We filter out what doesn’t match.
It’s called confirmation bias, and we all do it, to some degree.
This bias can be dangerous.
It not only limits us, but it can also just make us wrong and totally miss the boat. Or get us hurt. You can be subjectively blind to so much, which also means you could be greatly missing out.
Your brain does this partly from ego, but also to be efficient and make decisions faster. It’s easier to just believe what you already think and recognize proof that you’re right, rather than taking the time and energy to process every alternative that comes along.
Defaulting to the Good
Confirmation bias makes us less smart. But if we’re doomed to have this bias, then I choose to take advantage of it.
I do this by defaulting to always presuming the good.
I know that I can program my brain to believe whatever I want based on what I think and tell it. I’d say my brain is that dumb — to believe what I want whether it’s real or not, but I’m opting to say it’s brilliant.
I also know that when I say, think, and feel things, my brain will look for more proof to prove I’m right, both because the ego does that (it likes being right), and because our eyes are then open to see all the things we think.
Herein lies your power, should you choose to take advantage of it.
You can choose to think and say the things that empower you, that heal you, that uplift you, and connect you positively to other people. This improves your life. It feels amazing, it energizes you, it opens doors for you, and it creates more bliss in your life.
Or, you can choose otherwise.
You can also choose to think and feel fear, and things that are dark and dividing, things that are sad, things that take your power away from you. It feels icky. It drains your energy. It closes doors to you and impedes flow.
It’s up to you. Really.
Our minds will seek whatever we focus on. If we seek happy thoughts, even for things we don’t typically think of as happy, we will indeed get more happy.
Here’s how to choose the happy route.
What you appreciate appreciates.
Let me write that again because it’s powerful: What you appreciate appreciates. When you find the good in something (or someone), no matter how small that “good” is, it makes it easier to see more good.
Here’s a fun experiment to turn a negative into a positive.
When you find yourself around negative people, just ask yourself, “What are my favorite qualities about this person?”
It can be just one thing.

Things to do >>
1) Use the passage on confirmation bias to answer these questions.
(a) Besides ego, what does the brain do this for?
(b) What does the writer do to take advantage of the bias?
(c) What question does the passage say to ask yourself around negative people?
2) For each statement, say whether it agrees with the passage on confirmation bias, answering yes or no and quoting the words that decide it.
(a) Only some people have confirmation bias.
(b) Choosing to think and feel fear drains your energy.
(c) Finding even a small good in someone makes more good easier to see.

Input data >>
[-3.113, 3.572, -9.608], [3.112, 3.583, -7.784], [1.542, 6.274, -7.79], [-1.558, 0.906, -7.794], [-6.214, 3.579, -7.77], [-1.556, 6.291, -7.72], [0.014, 3.579, -7.713], [-3.113, 3.58, -7.717], [3.102, 5.381, -7.207], [1.573, 2.682, -7.169], [-4.668, 2.676, -7.17], [-0.012, 0.018, -7.17], [-1.552, 2.684, -7.164], [0.001, 5.383, -7.164], [-3.11, 5.382, -7.164], [-4.664, 2.683, -5.267], [-3.109, 5.382, -5.262], [-1.554, 2.685, -5.262], [0.003, 5.382, -5.262], [-0.005, 0.008, -5.268], [1.563, 2.686, -5.267], [3.105, 5.38, -5.286], [-6.212, 3.585, -4.682], [3.107, 3.592, -4.684], [-3.109, 3.586, -4.687], [-1.553, 6.28, -4.687], [-1.559, 0.895, -4.683], [0.003, 3.584, -4.688], [1.556, 6.273, -4.684], [-6.212, 3.586, -2.781], [3.106, 3.586, -2.781], [-3.106, 3.586, -2.781], [-1.553, 6.276, -2.781], [-1.553, 0.897, -2.781], [0.0, 3.586, -2.781], [1.553, 6.276, -2.781], [-4.659, 2.69, -2.193], [-3.106, 5.38, -2.193], [-1.553, 2.69, -2.193], [0.0, 5.38, -2.193], [0.0, 0.0, -2.193], [1.553, 2.69, -2.193], [3.106, 5.38, -2.193], [-4.659, 2.69, -0.294], [-3.106, 5.38, -0.294], [-1.553, 2.69, -0.294], [0.0, 5.38, -0.294], [0.0, 0.0, -0.294], [1.553, 2.69, -0.294], [3.106, 5.38, -0.294], [-6.212, 3.586, 0.294], [3.106, 3.586, 0.294], [-3.106, 3.586, 0.294], [-1.553, 6.276, 0.294], [-1.553, 0.897, 0.294], [0.0, 3.586, 0.294], [1.553, 6.276, 0.294], [-6.212, 3.586, 2.193], [3.106, 3.586, 2.193], [-3.106, 3.586, 2.193], [-1.553, 6.276, 2.193], [-1.553, 0.897, 2.193], [0.0, 3.586, 2.193], [1.553, 6.276, 2.193], [-4.659, 2.69, 2.781], [-3.106, 5.38, 2.781], [-1.553, 2.69, 2.781], [0.0, 5.38, 2.781], [0.0, 0.0, 2.781], [1.553, 2.69, 2.781], [3.106, 5.38, 2.781], [-4.661, 2.692, 4.682], [-3.109, 5.381, 4.689], [-1.554, 2.686, 4.689], [0.002, 5.379, 4.689], [0.004, -0.002, 4.683], [1.55, 2.686, 4.683], [3.106, 5.379, 4.678], [-6.211, 3.585, 5.284], [3.096, 3.59, 5.263], [-3.111, 3.584, 5.258], [-1.552, 6.278, 5.259], [-1.551, 0.885, 5.262], [0.003, 3.582, 5.26], [1.56, 6.282, 5.262], [-1.553, 6.279, 7.165], [-3.114, 3.581, 7.163], [0.004, 3.582, 7.166], [3.088, 3.589, 7.165], [-1.545, 0.88, 7.164], [1.562, 6.287, 7.162], [-6.211, 3.584, 7.2], [0.013, 5.386, 7.699], [-1.556, 2.673, 7.696], [-3.122, 5.384, 7.699], [3.106, 5.382, 7.77], [-1.551, 8.062, 7.784], [1.549, 2.69, 7.783], [-4.657, 2.686, 7.784], [-0.008, 5.379, 9.591], [-1.548, 2.689, 9.584], [-3.113, 5.373, 9.588], [3.104, 5.39, 9.678], [-1.544, 8.002, 9.711], [1.499, 2.719, 9.712], [-4.614, 2.705, 9.713], [-0.064, 3.623, 10.17], [-1.562, 6.196, 10.182], [-3.053, 3.61, 10.174], [-1.536, 0.905, 10.222], [3.11, 3.588, 10.219], [1.535, 6.266, 10.251], [-6.203, 3.585, 10.243], [-1.617, 4.452, 12.093], [3.346, 3.603, 12.491], [-1.405, 1.149, 12.496], [1.19, 6.002, 12.531], [-6.12, 3.591, 12.516], [-3.57, 2.699, 15.349], [-2.008, 7.114, 15.426], [0.996, 3.589, 15.443], [3.15, 5.372, 16.925], [-1.56, 4.458, 17.011], [-6.152, 3.566, 16.937], [-4.13, 5.509, 19.299], [-1.06, 1.864, 19.299], [0.474, 6.384, 19.278], [-3.661, 2.768, 20.8], [-2.073, 7.295, 20.9], [1.038, 3.676, 20.793]]}}], "run_times": ["structure search with the learned potential PET-MAD, 3 runs (148 to 192 atoms): 497 to 679 s each on 16 vCPUs (AMD EPYC, Intel Xeon).", "r²SCAN relaxation in our DFT code, 3 runs (148 to 192 atoms): 127 to 612 s each on 16 vCPUs (AMD EPYC).", "r²SCAN single point in our DFT code (148 atoms): 308 s on 16 vCPUs (AMD EPYC).", "r²SCAN single point in our DFT code, 2 runs (148 to 192 atoms): 98 to 186 s each on 16 vCPUs (AMD EPYC)."]}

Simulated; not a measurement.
{"material": "amorphous Si₇₈Al₂₂ oxynitride with 76% N", "nominal_atomic_percent": {"Al": 9.28, "N": 43.93, "O": 13.87, "Si": 32.92}, "how_its_cells_were_made": "The learned potential PET-MAD-S 1.6 cooled 6 melts of about 102 atoms (starting temperature 3800 to 4200 K) at 84 to 92 K/ps, with its pressure corrected to DFT's, to 45% of their starting temperature, and then to 300 K in a few ps. VASP, in r²SCAN+rVV10 without spin, then relaxed each glass's atoms and volume at 0 K. Springs kept the hot anions from pairing. So fast a quench leaves more disorder than a real glass has, and the composition may really crystallise or unmix.", "cell": "Number 4 of 6. One cell's values scatter about the glass's.", "atoms_in_the_cell": {"Al": 9, "N": 45, "O": 14, "Si": 34}, "structure": {"method": "A learned potential's quench, last relaxed in r²SCAN+rVV10 by our DFT code.", "cubic_cell_side_angstrom": 10.437, "positions_angstrom": {"Al": [[10.17, 4.43, 7.36], [1.01, 10.39, 6.01], [3.67, 10.27, 5.56], [4.0, 3.74, 2.0], [8.76, 1.79, 9.99], [8.3, 9.67, 1.17], [4.3, 6.35, 7.44], [6.17, 0.74, 5.7], [7.46, 3.59, 5.36]], "N": [[5.81, 7.44, 0.78], [2.36, 1.1, 5.67], [9.94, 4.49, 0.93], [3.39, 6.23, 10.43], [2.68, 5.06, 2.44], [8.01, 2.66, 0.98], [7.68, 1.48, 8.42], [4.93, 9.59, 2.51], [1.09, 1.85, 0.97], [1.58, 4.49, 10.13], [6.72, 10.39, 0.39], [9.07, 10.29, 9.88], [4.1, 3.48, 0.15], [1.26, 3.44, 7.22], [6.85, 5.31, 5.09], [9.61, 8.62, 7.55], [3.14, 3.88, 5.21], [7.46, 5.41, 2.21], [2.73, 2.58, 3.16], [10.11, 9.61, 5.0], [7.85, 6.34, 7.53], [1.43, 9.57, 9.49], [3.33, 7.79, 2.03], [8.12, 2.85, 3.8], [0.81, 6.9, 1.07], [8.53, 7.85, 1.23], [5.09, 10.03, 6.57], [10.04, 5.95, 6.21], [6.87, 8.92, 8.43], [0.17, 1.49, 3.67], [0.42, 4.27, 4.17], [2.16, 10.43, 2.07], [3.6, 4.74, 8.03], [9.13, 3.01, 6.21], [7.96, 0.29, 6.04], [10.14, 2.72, 9.24], [0.0, 0.75, 7.52], [2.01, 8.9, 6.78], [4.08, 8.17, 8.61], [7.69, 5.47, 10.26], [10.25, 5.92, 8.76], [8.31, 0.31, 2.68], [3.05, 8.98, 4.45], [2.36, 1.59, 9.12], [3.99, 0.69, 0.33]], "O": [[9.66, 6.71, 3.41], [5.59, 7.32, 6.59], [6.76, 4.03, 8.23], [3.11, 6.55, 6.21], [7.85, 8.01, 5.46], [4.7, 1.3, 4.72], [4.99, 1.99, 8.48], [5.65, 6.96, 3.41], [5.54, 6.2, 8.88], [10.31, 9.19, 2.42], [6.35, 2.47, 6.3], [5.27, 4.23, 3.09], [5.92, 1.64, 2.26], [1.43, 6.88, 4.47]], "Si": [[8.25, 4.35, 1.07], [8.83, 1.43, 6.97], [2.46, 6.46, 1.48], [3.92, 2.02, 9.7], [7.36, 6.67, 1.02], [2.18, 0.55, 0.28], [8.82, 9.22, 6.02], [10.25, 9.78, 8.71], [2.11, 4.19, 3.75], [5.04, 7.9, 2.24], [7.57, 1.86, 2.45], [2.65, 4.18, 6.79], [2.5, 8.87, 8.37], [3.29, 2.18, 4.79], [4.71, 7.15, 9.98], [2.39, 7.77, 5.43], [0.52, 3.28, 0.23], [9.51, 6.87, 7.58], [9.99, 7.6, 2.07], [0.32, 5.67, 10.36], [5.37, 0.35, 1.36], [6.38, 2.52, 7.96], [6.29, 5.42, 3.44], [7.07, 5.52, 8.76], [1.0, 2.12, 8.25], [1.51, 1.48, 2.57], [9.77, 2.88, 4.36], [3.19, 4.67, 9.74], [7.08, 6.7, 6.05], [7.34, 10.21, 9.28], [0.06, 5.98, 4.6], [3.18, 9.3, 2.8], [5.53, 8.79, 7.55], [9.76, 10.35, 3.5]]}}, "density": {"method": "The volume that VASP's r²SCAN+rVV10 gave after the learned potential's quench.", "known_error": "It was 4% from the measured density (root mean square) in 45 oxide glasses and dense films.", "g_per_cm3": 3.0}, "thermal_conductivity": {"method": "Calculated by the harmonic theory of Allen and Feldman, in r²SCAN+rVV10 without spin, by our plane-wave PAW DFT code. That relaxed the cell's atoms again at its volume, to 0.003 eV/Å, and found its force constants by perturbation theory, at 500 eV and Γ. They were interpolated to 4×4×4 wavevectors, with the long-ranged forces of the Born charges. A mode's diffusivity sums its couplings to the others by the heat flux, and we gave that sum's delta function a Gaussian's standard deviation of 1.7 meV, which is four spacings of the lower half of the modes. The modes have Bose–Einstein statistics, and the structure is frozen at every temperature. Anharmonicity, the long free paths of sound waves, any electrons' heat and a film's interfaces are left out.", "known_error": "It usually reads low, and it failed its check on films. For about 55 bulk oxide glasses at room temperature, it gave a median 0.8 of the measured value, and 0.65 to 1.1 for eight in ten. About a quarter of those were measured as diffusivities, which we multiplied by our own heat capacities. For 19 oxide and nitride films the median was 0.8 too, but that range was 0.5 to 1.6, and it predicted the changes between one laboratory's films no better than assuming none. In–Zn and In–Ga–Zn oxides read 0.45 to 0.75, and no oxide of Hf or Zr could be checked. Other temperatures are nearly unchecked, and the cold values can be much lower still, as Si₃N₄'s was at 100 K.", "cautions": ["Some of these results are doubtful; see the notes after them."], "at_300_k_w_per_m_k": 1.36, "along_x_y_and_z_at_300_k_w_per_m_k": [1.37, 1.46, 1.26], "by_temperature_w_per_m_k": {"100 K": 0.489, "150 K": 0.799, "200 K": 1.04, "250 K": 1.22, "300 K": 1.36, "400 K": 1.55, "500 K": 1.66, "600 K": 1.73}, "notes_on_the_results": {"cautions": ["In this cell, halving or doubling the Gaussian changes the value at 100 K by 13%."]}}, "dielectric_response": {"method": "Perturbation theory in r²SCAN+rVV10 by our DFT code, on a shifted 2×2×2 mesh, with the ions' part from the harmonic modes at Γ. One soft mode can dominate that part in a cell.", "known_error": "These weren't themselves checked against measurements. In 356 oxide cells both constants were a median 2% above those of a method in VASP, whose static constant erred by about 25% against measured oxides. That one was 1.6 to 1.8 times too high for five of nine films with much La or Zr, and only 0.4 to 0.6 of the four highest measured constants, those of Nb₂O₅, SrTa₂O₆, LaLuO₃ and a bismuth borate.", "electronic_dielectric_constant": 3.8, "static_dielectric_constant": 8.64, "mean_born_charges_e": {"Al": 2.77, "N": -2.38, "O": -2.05, "Si": 3.26}}, "run_times": ["r²SCAN+rVV10 relaxation, perturbation theory with a field and Allen–Feldman sums in our DFT code (102 atoms): 372 s on 16 vCPUs (AMD EPYC)."]}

Solved problems >>
1)
(a) It does this to be efficient and make decisions faster.
(b) The writer defaults to always presuming the good.
(c) The question is "What are my favorite qualities about this person?"

2)
(a) No: "we all do it, to some degree"
(b) Yes: "It drains your energy."
(c) Yes: "no matter how small that “good” is, it makes it easier to see more good"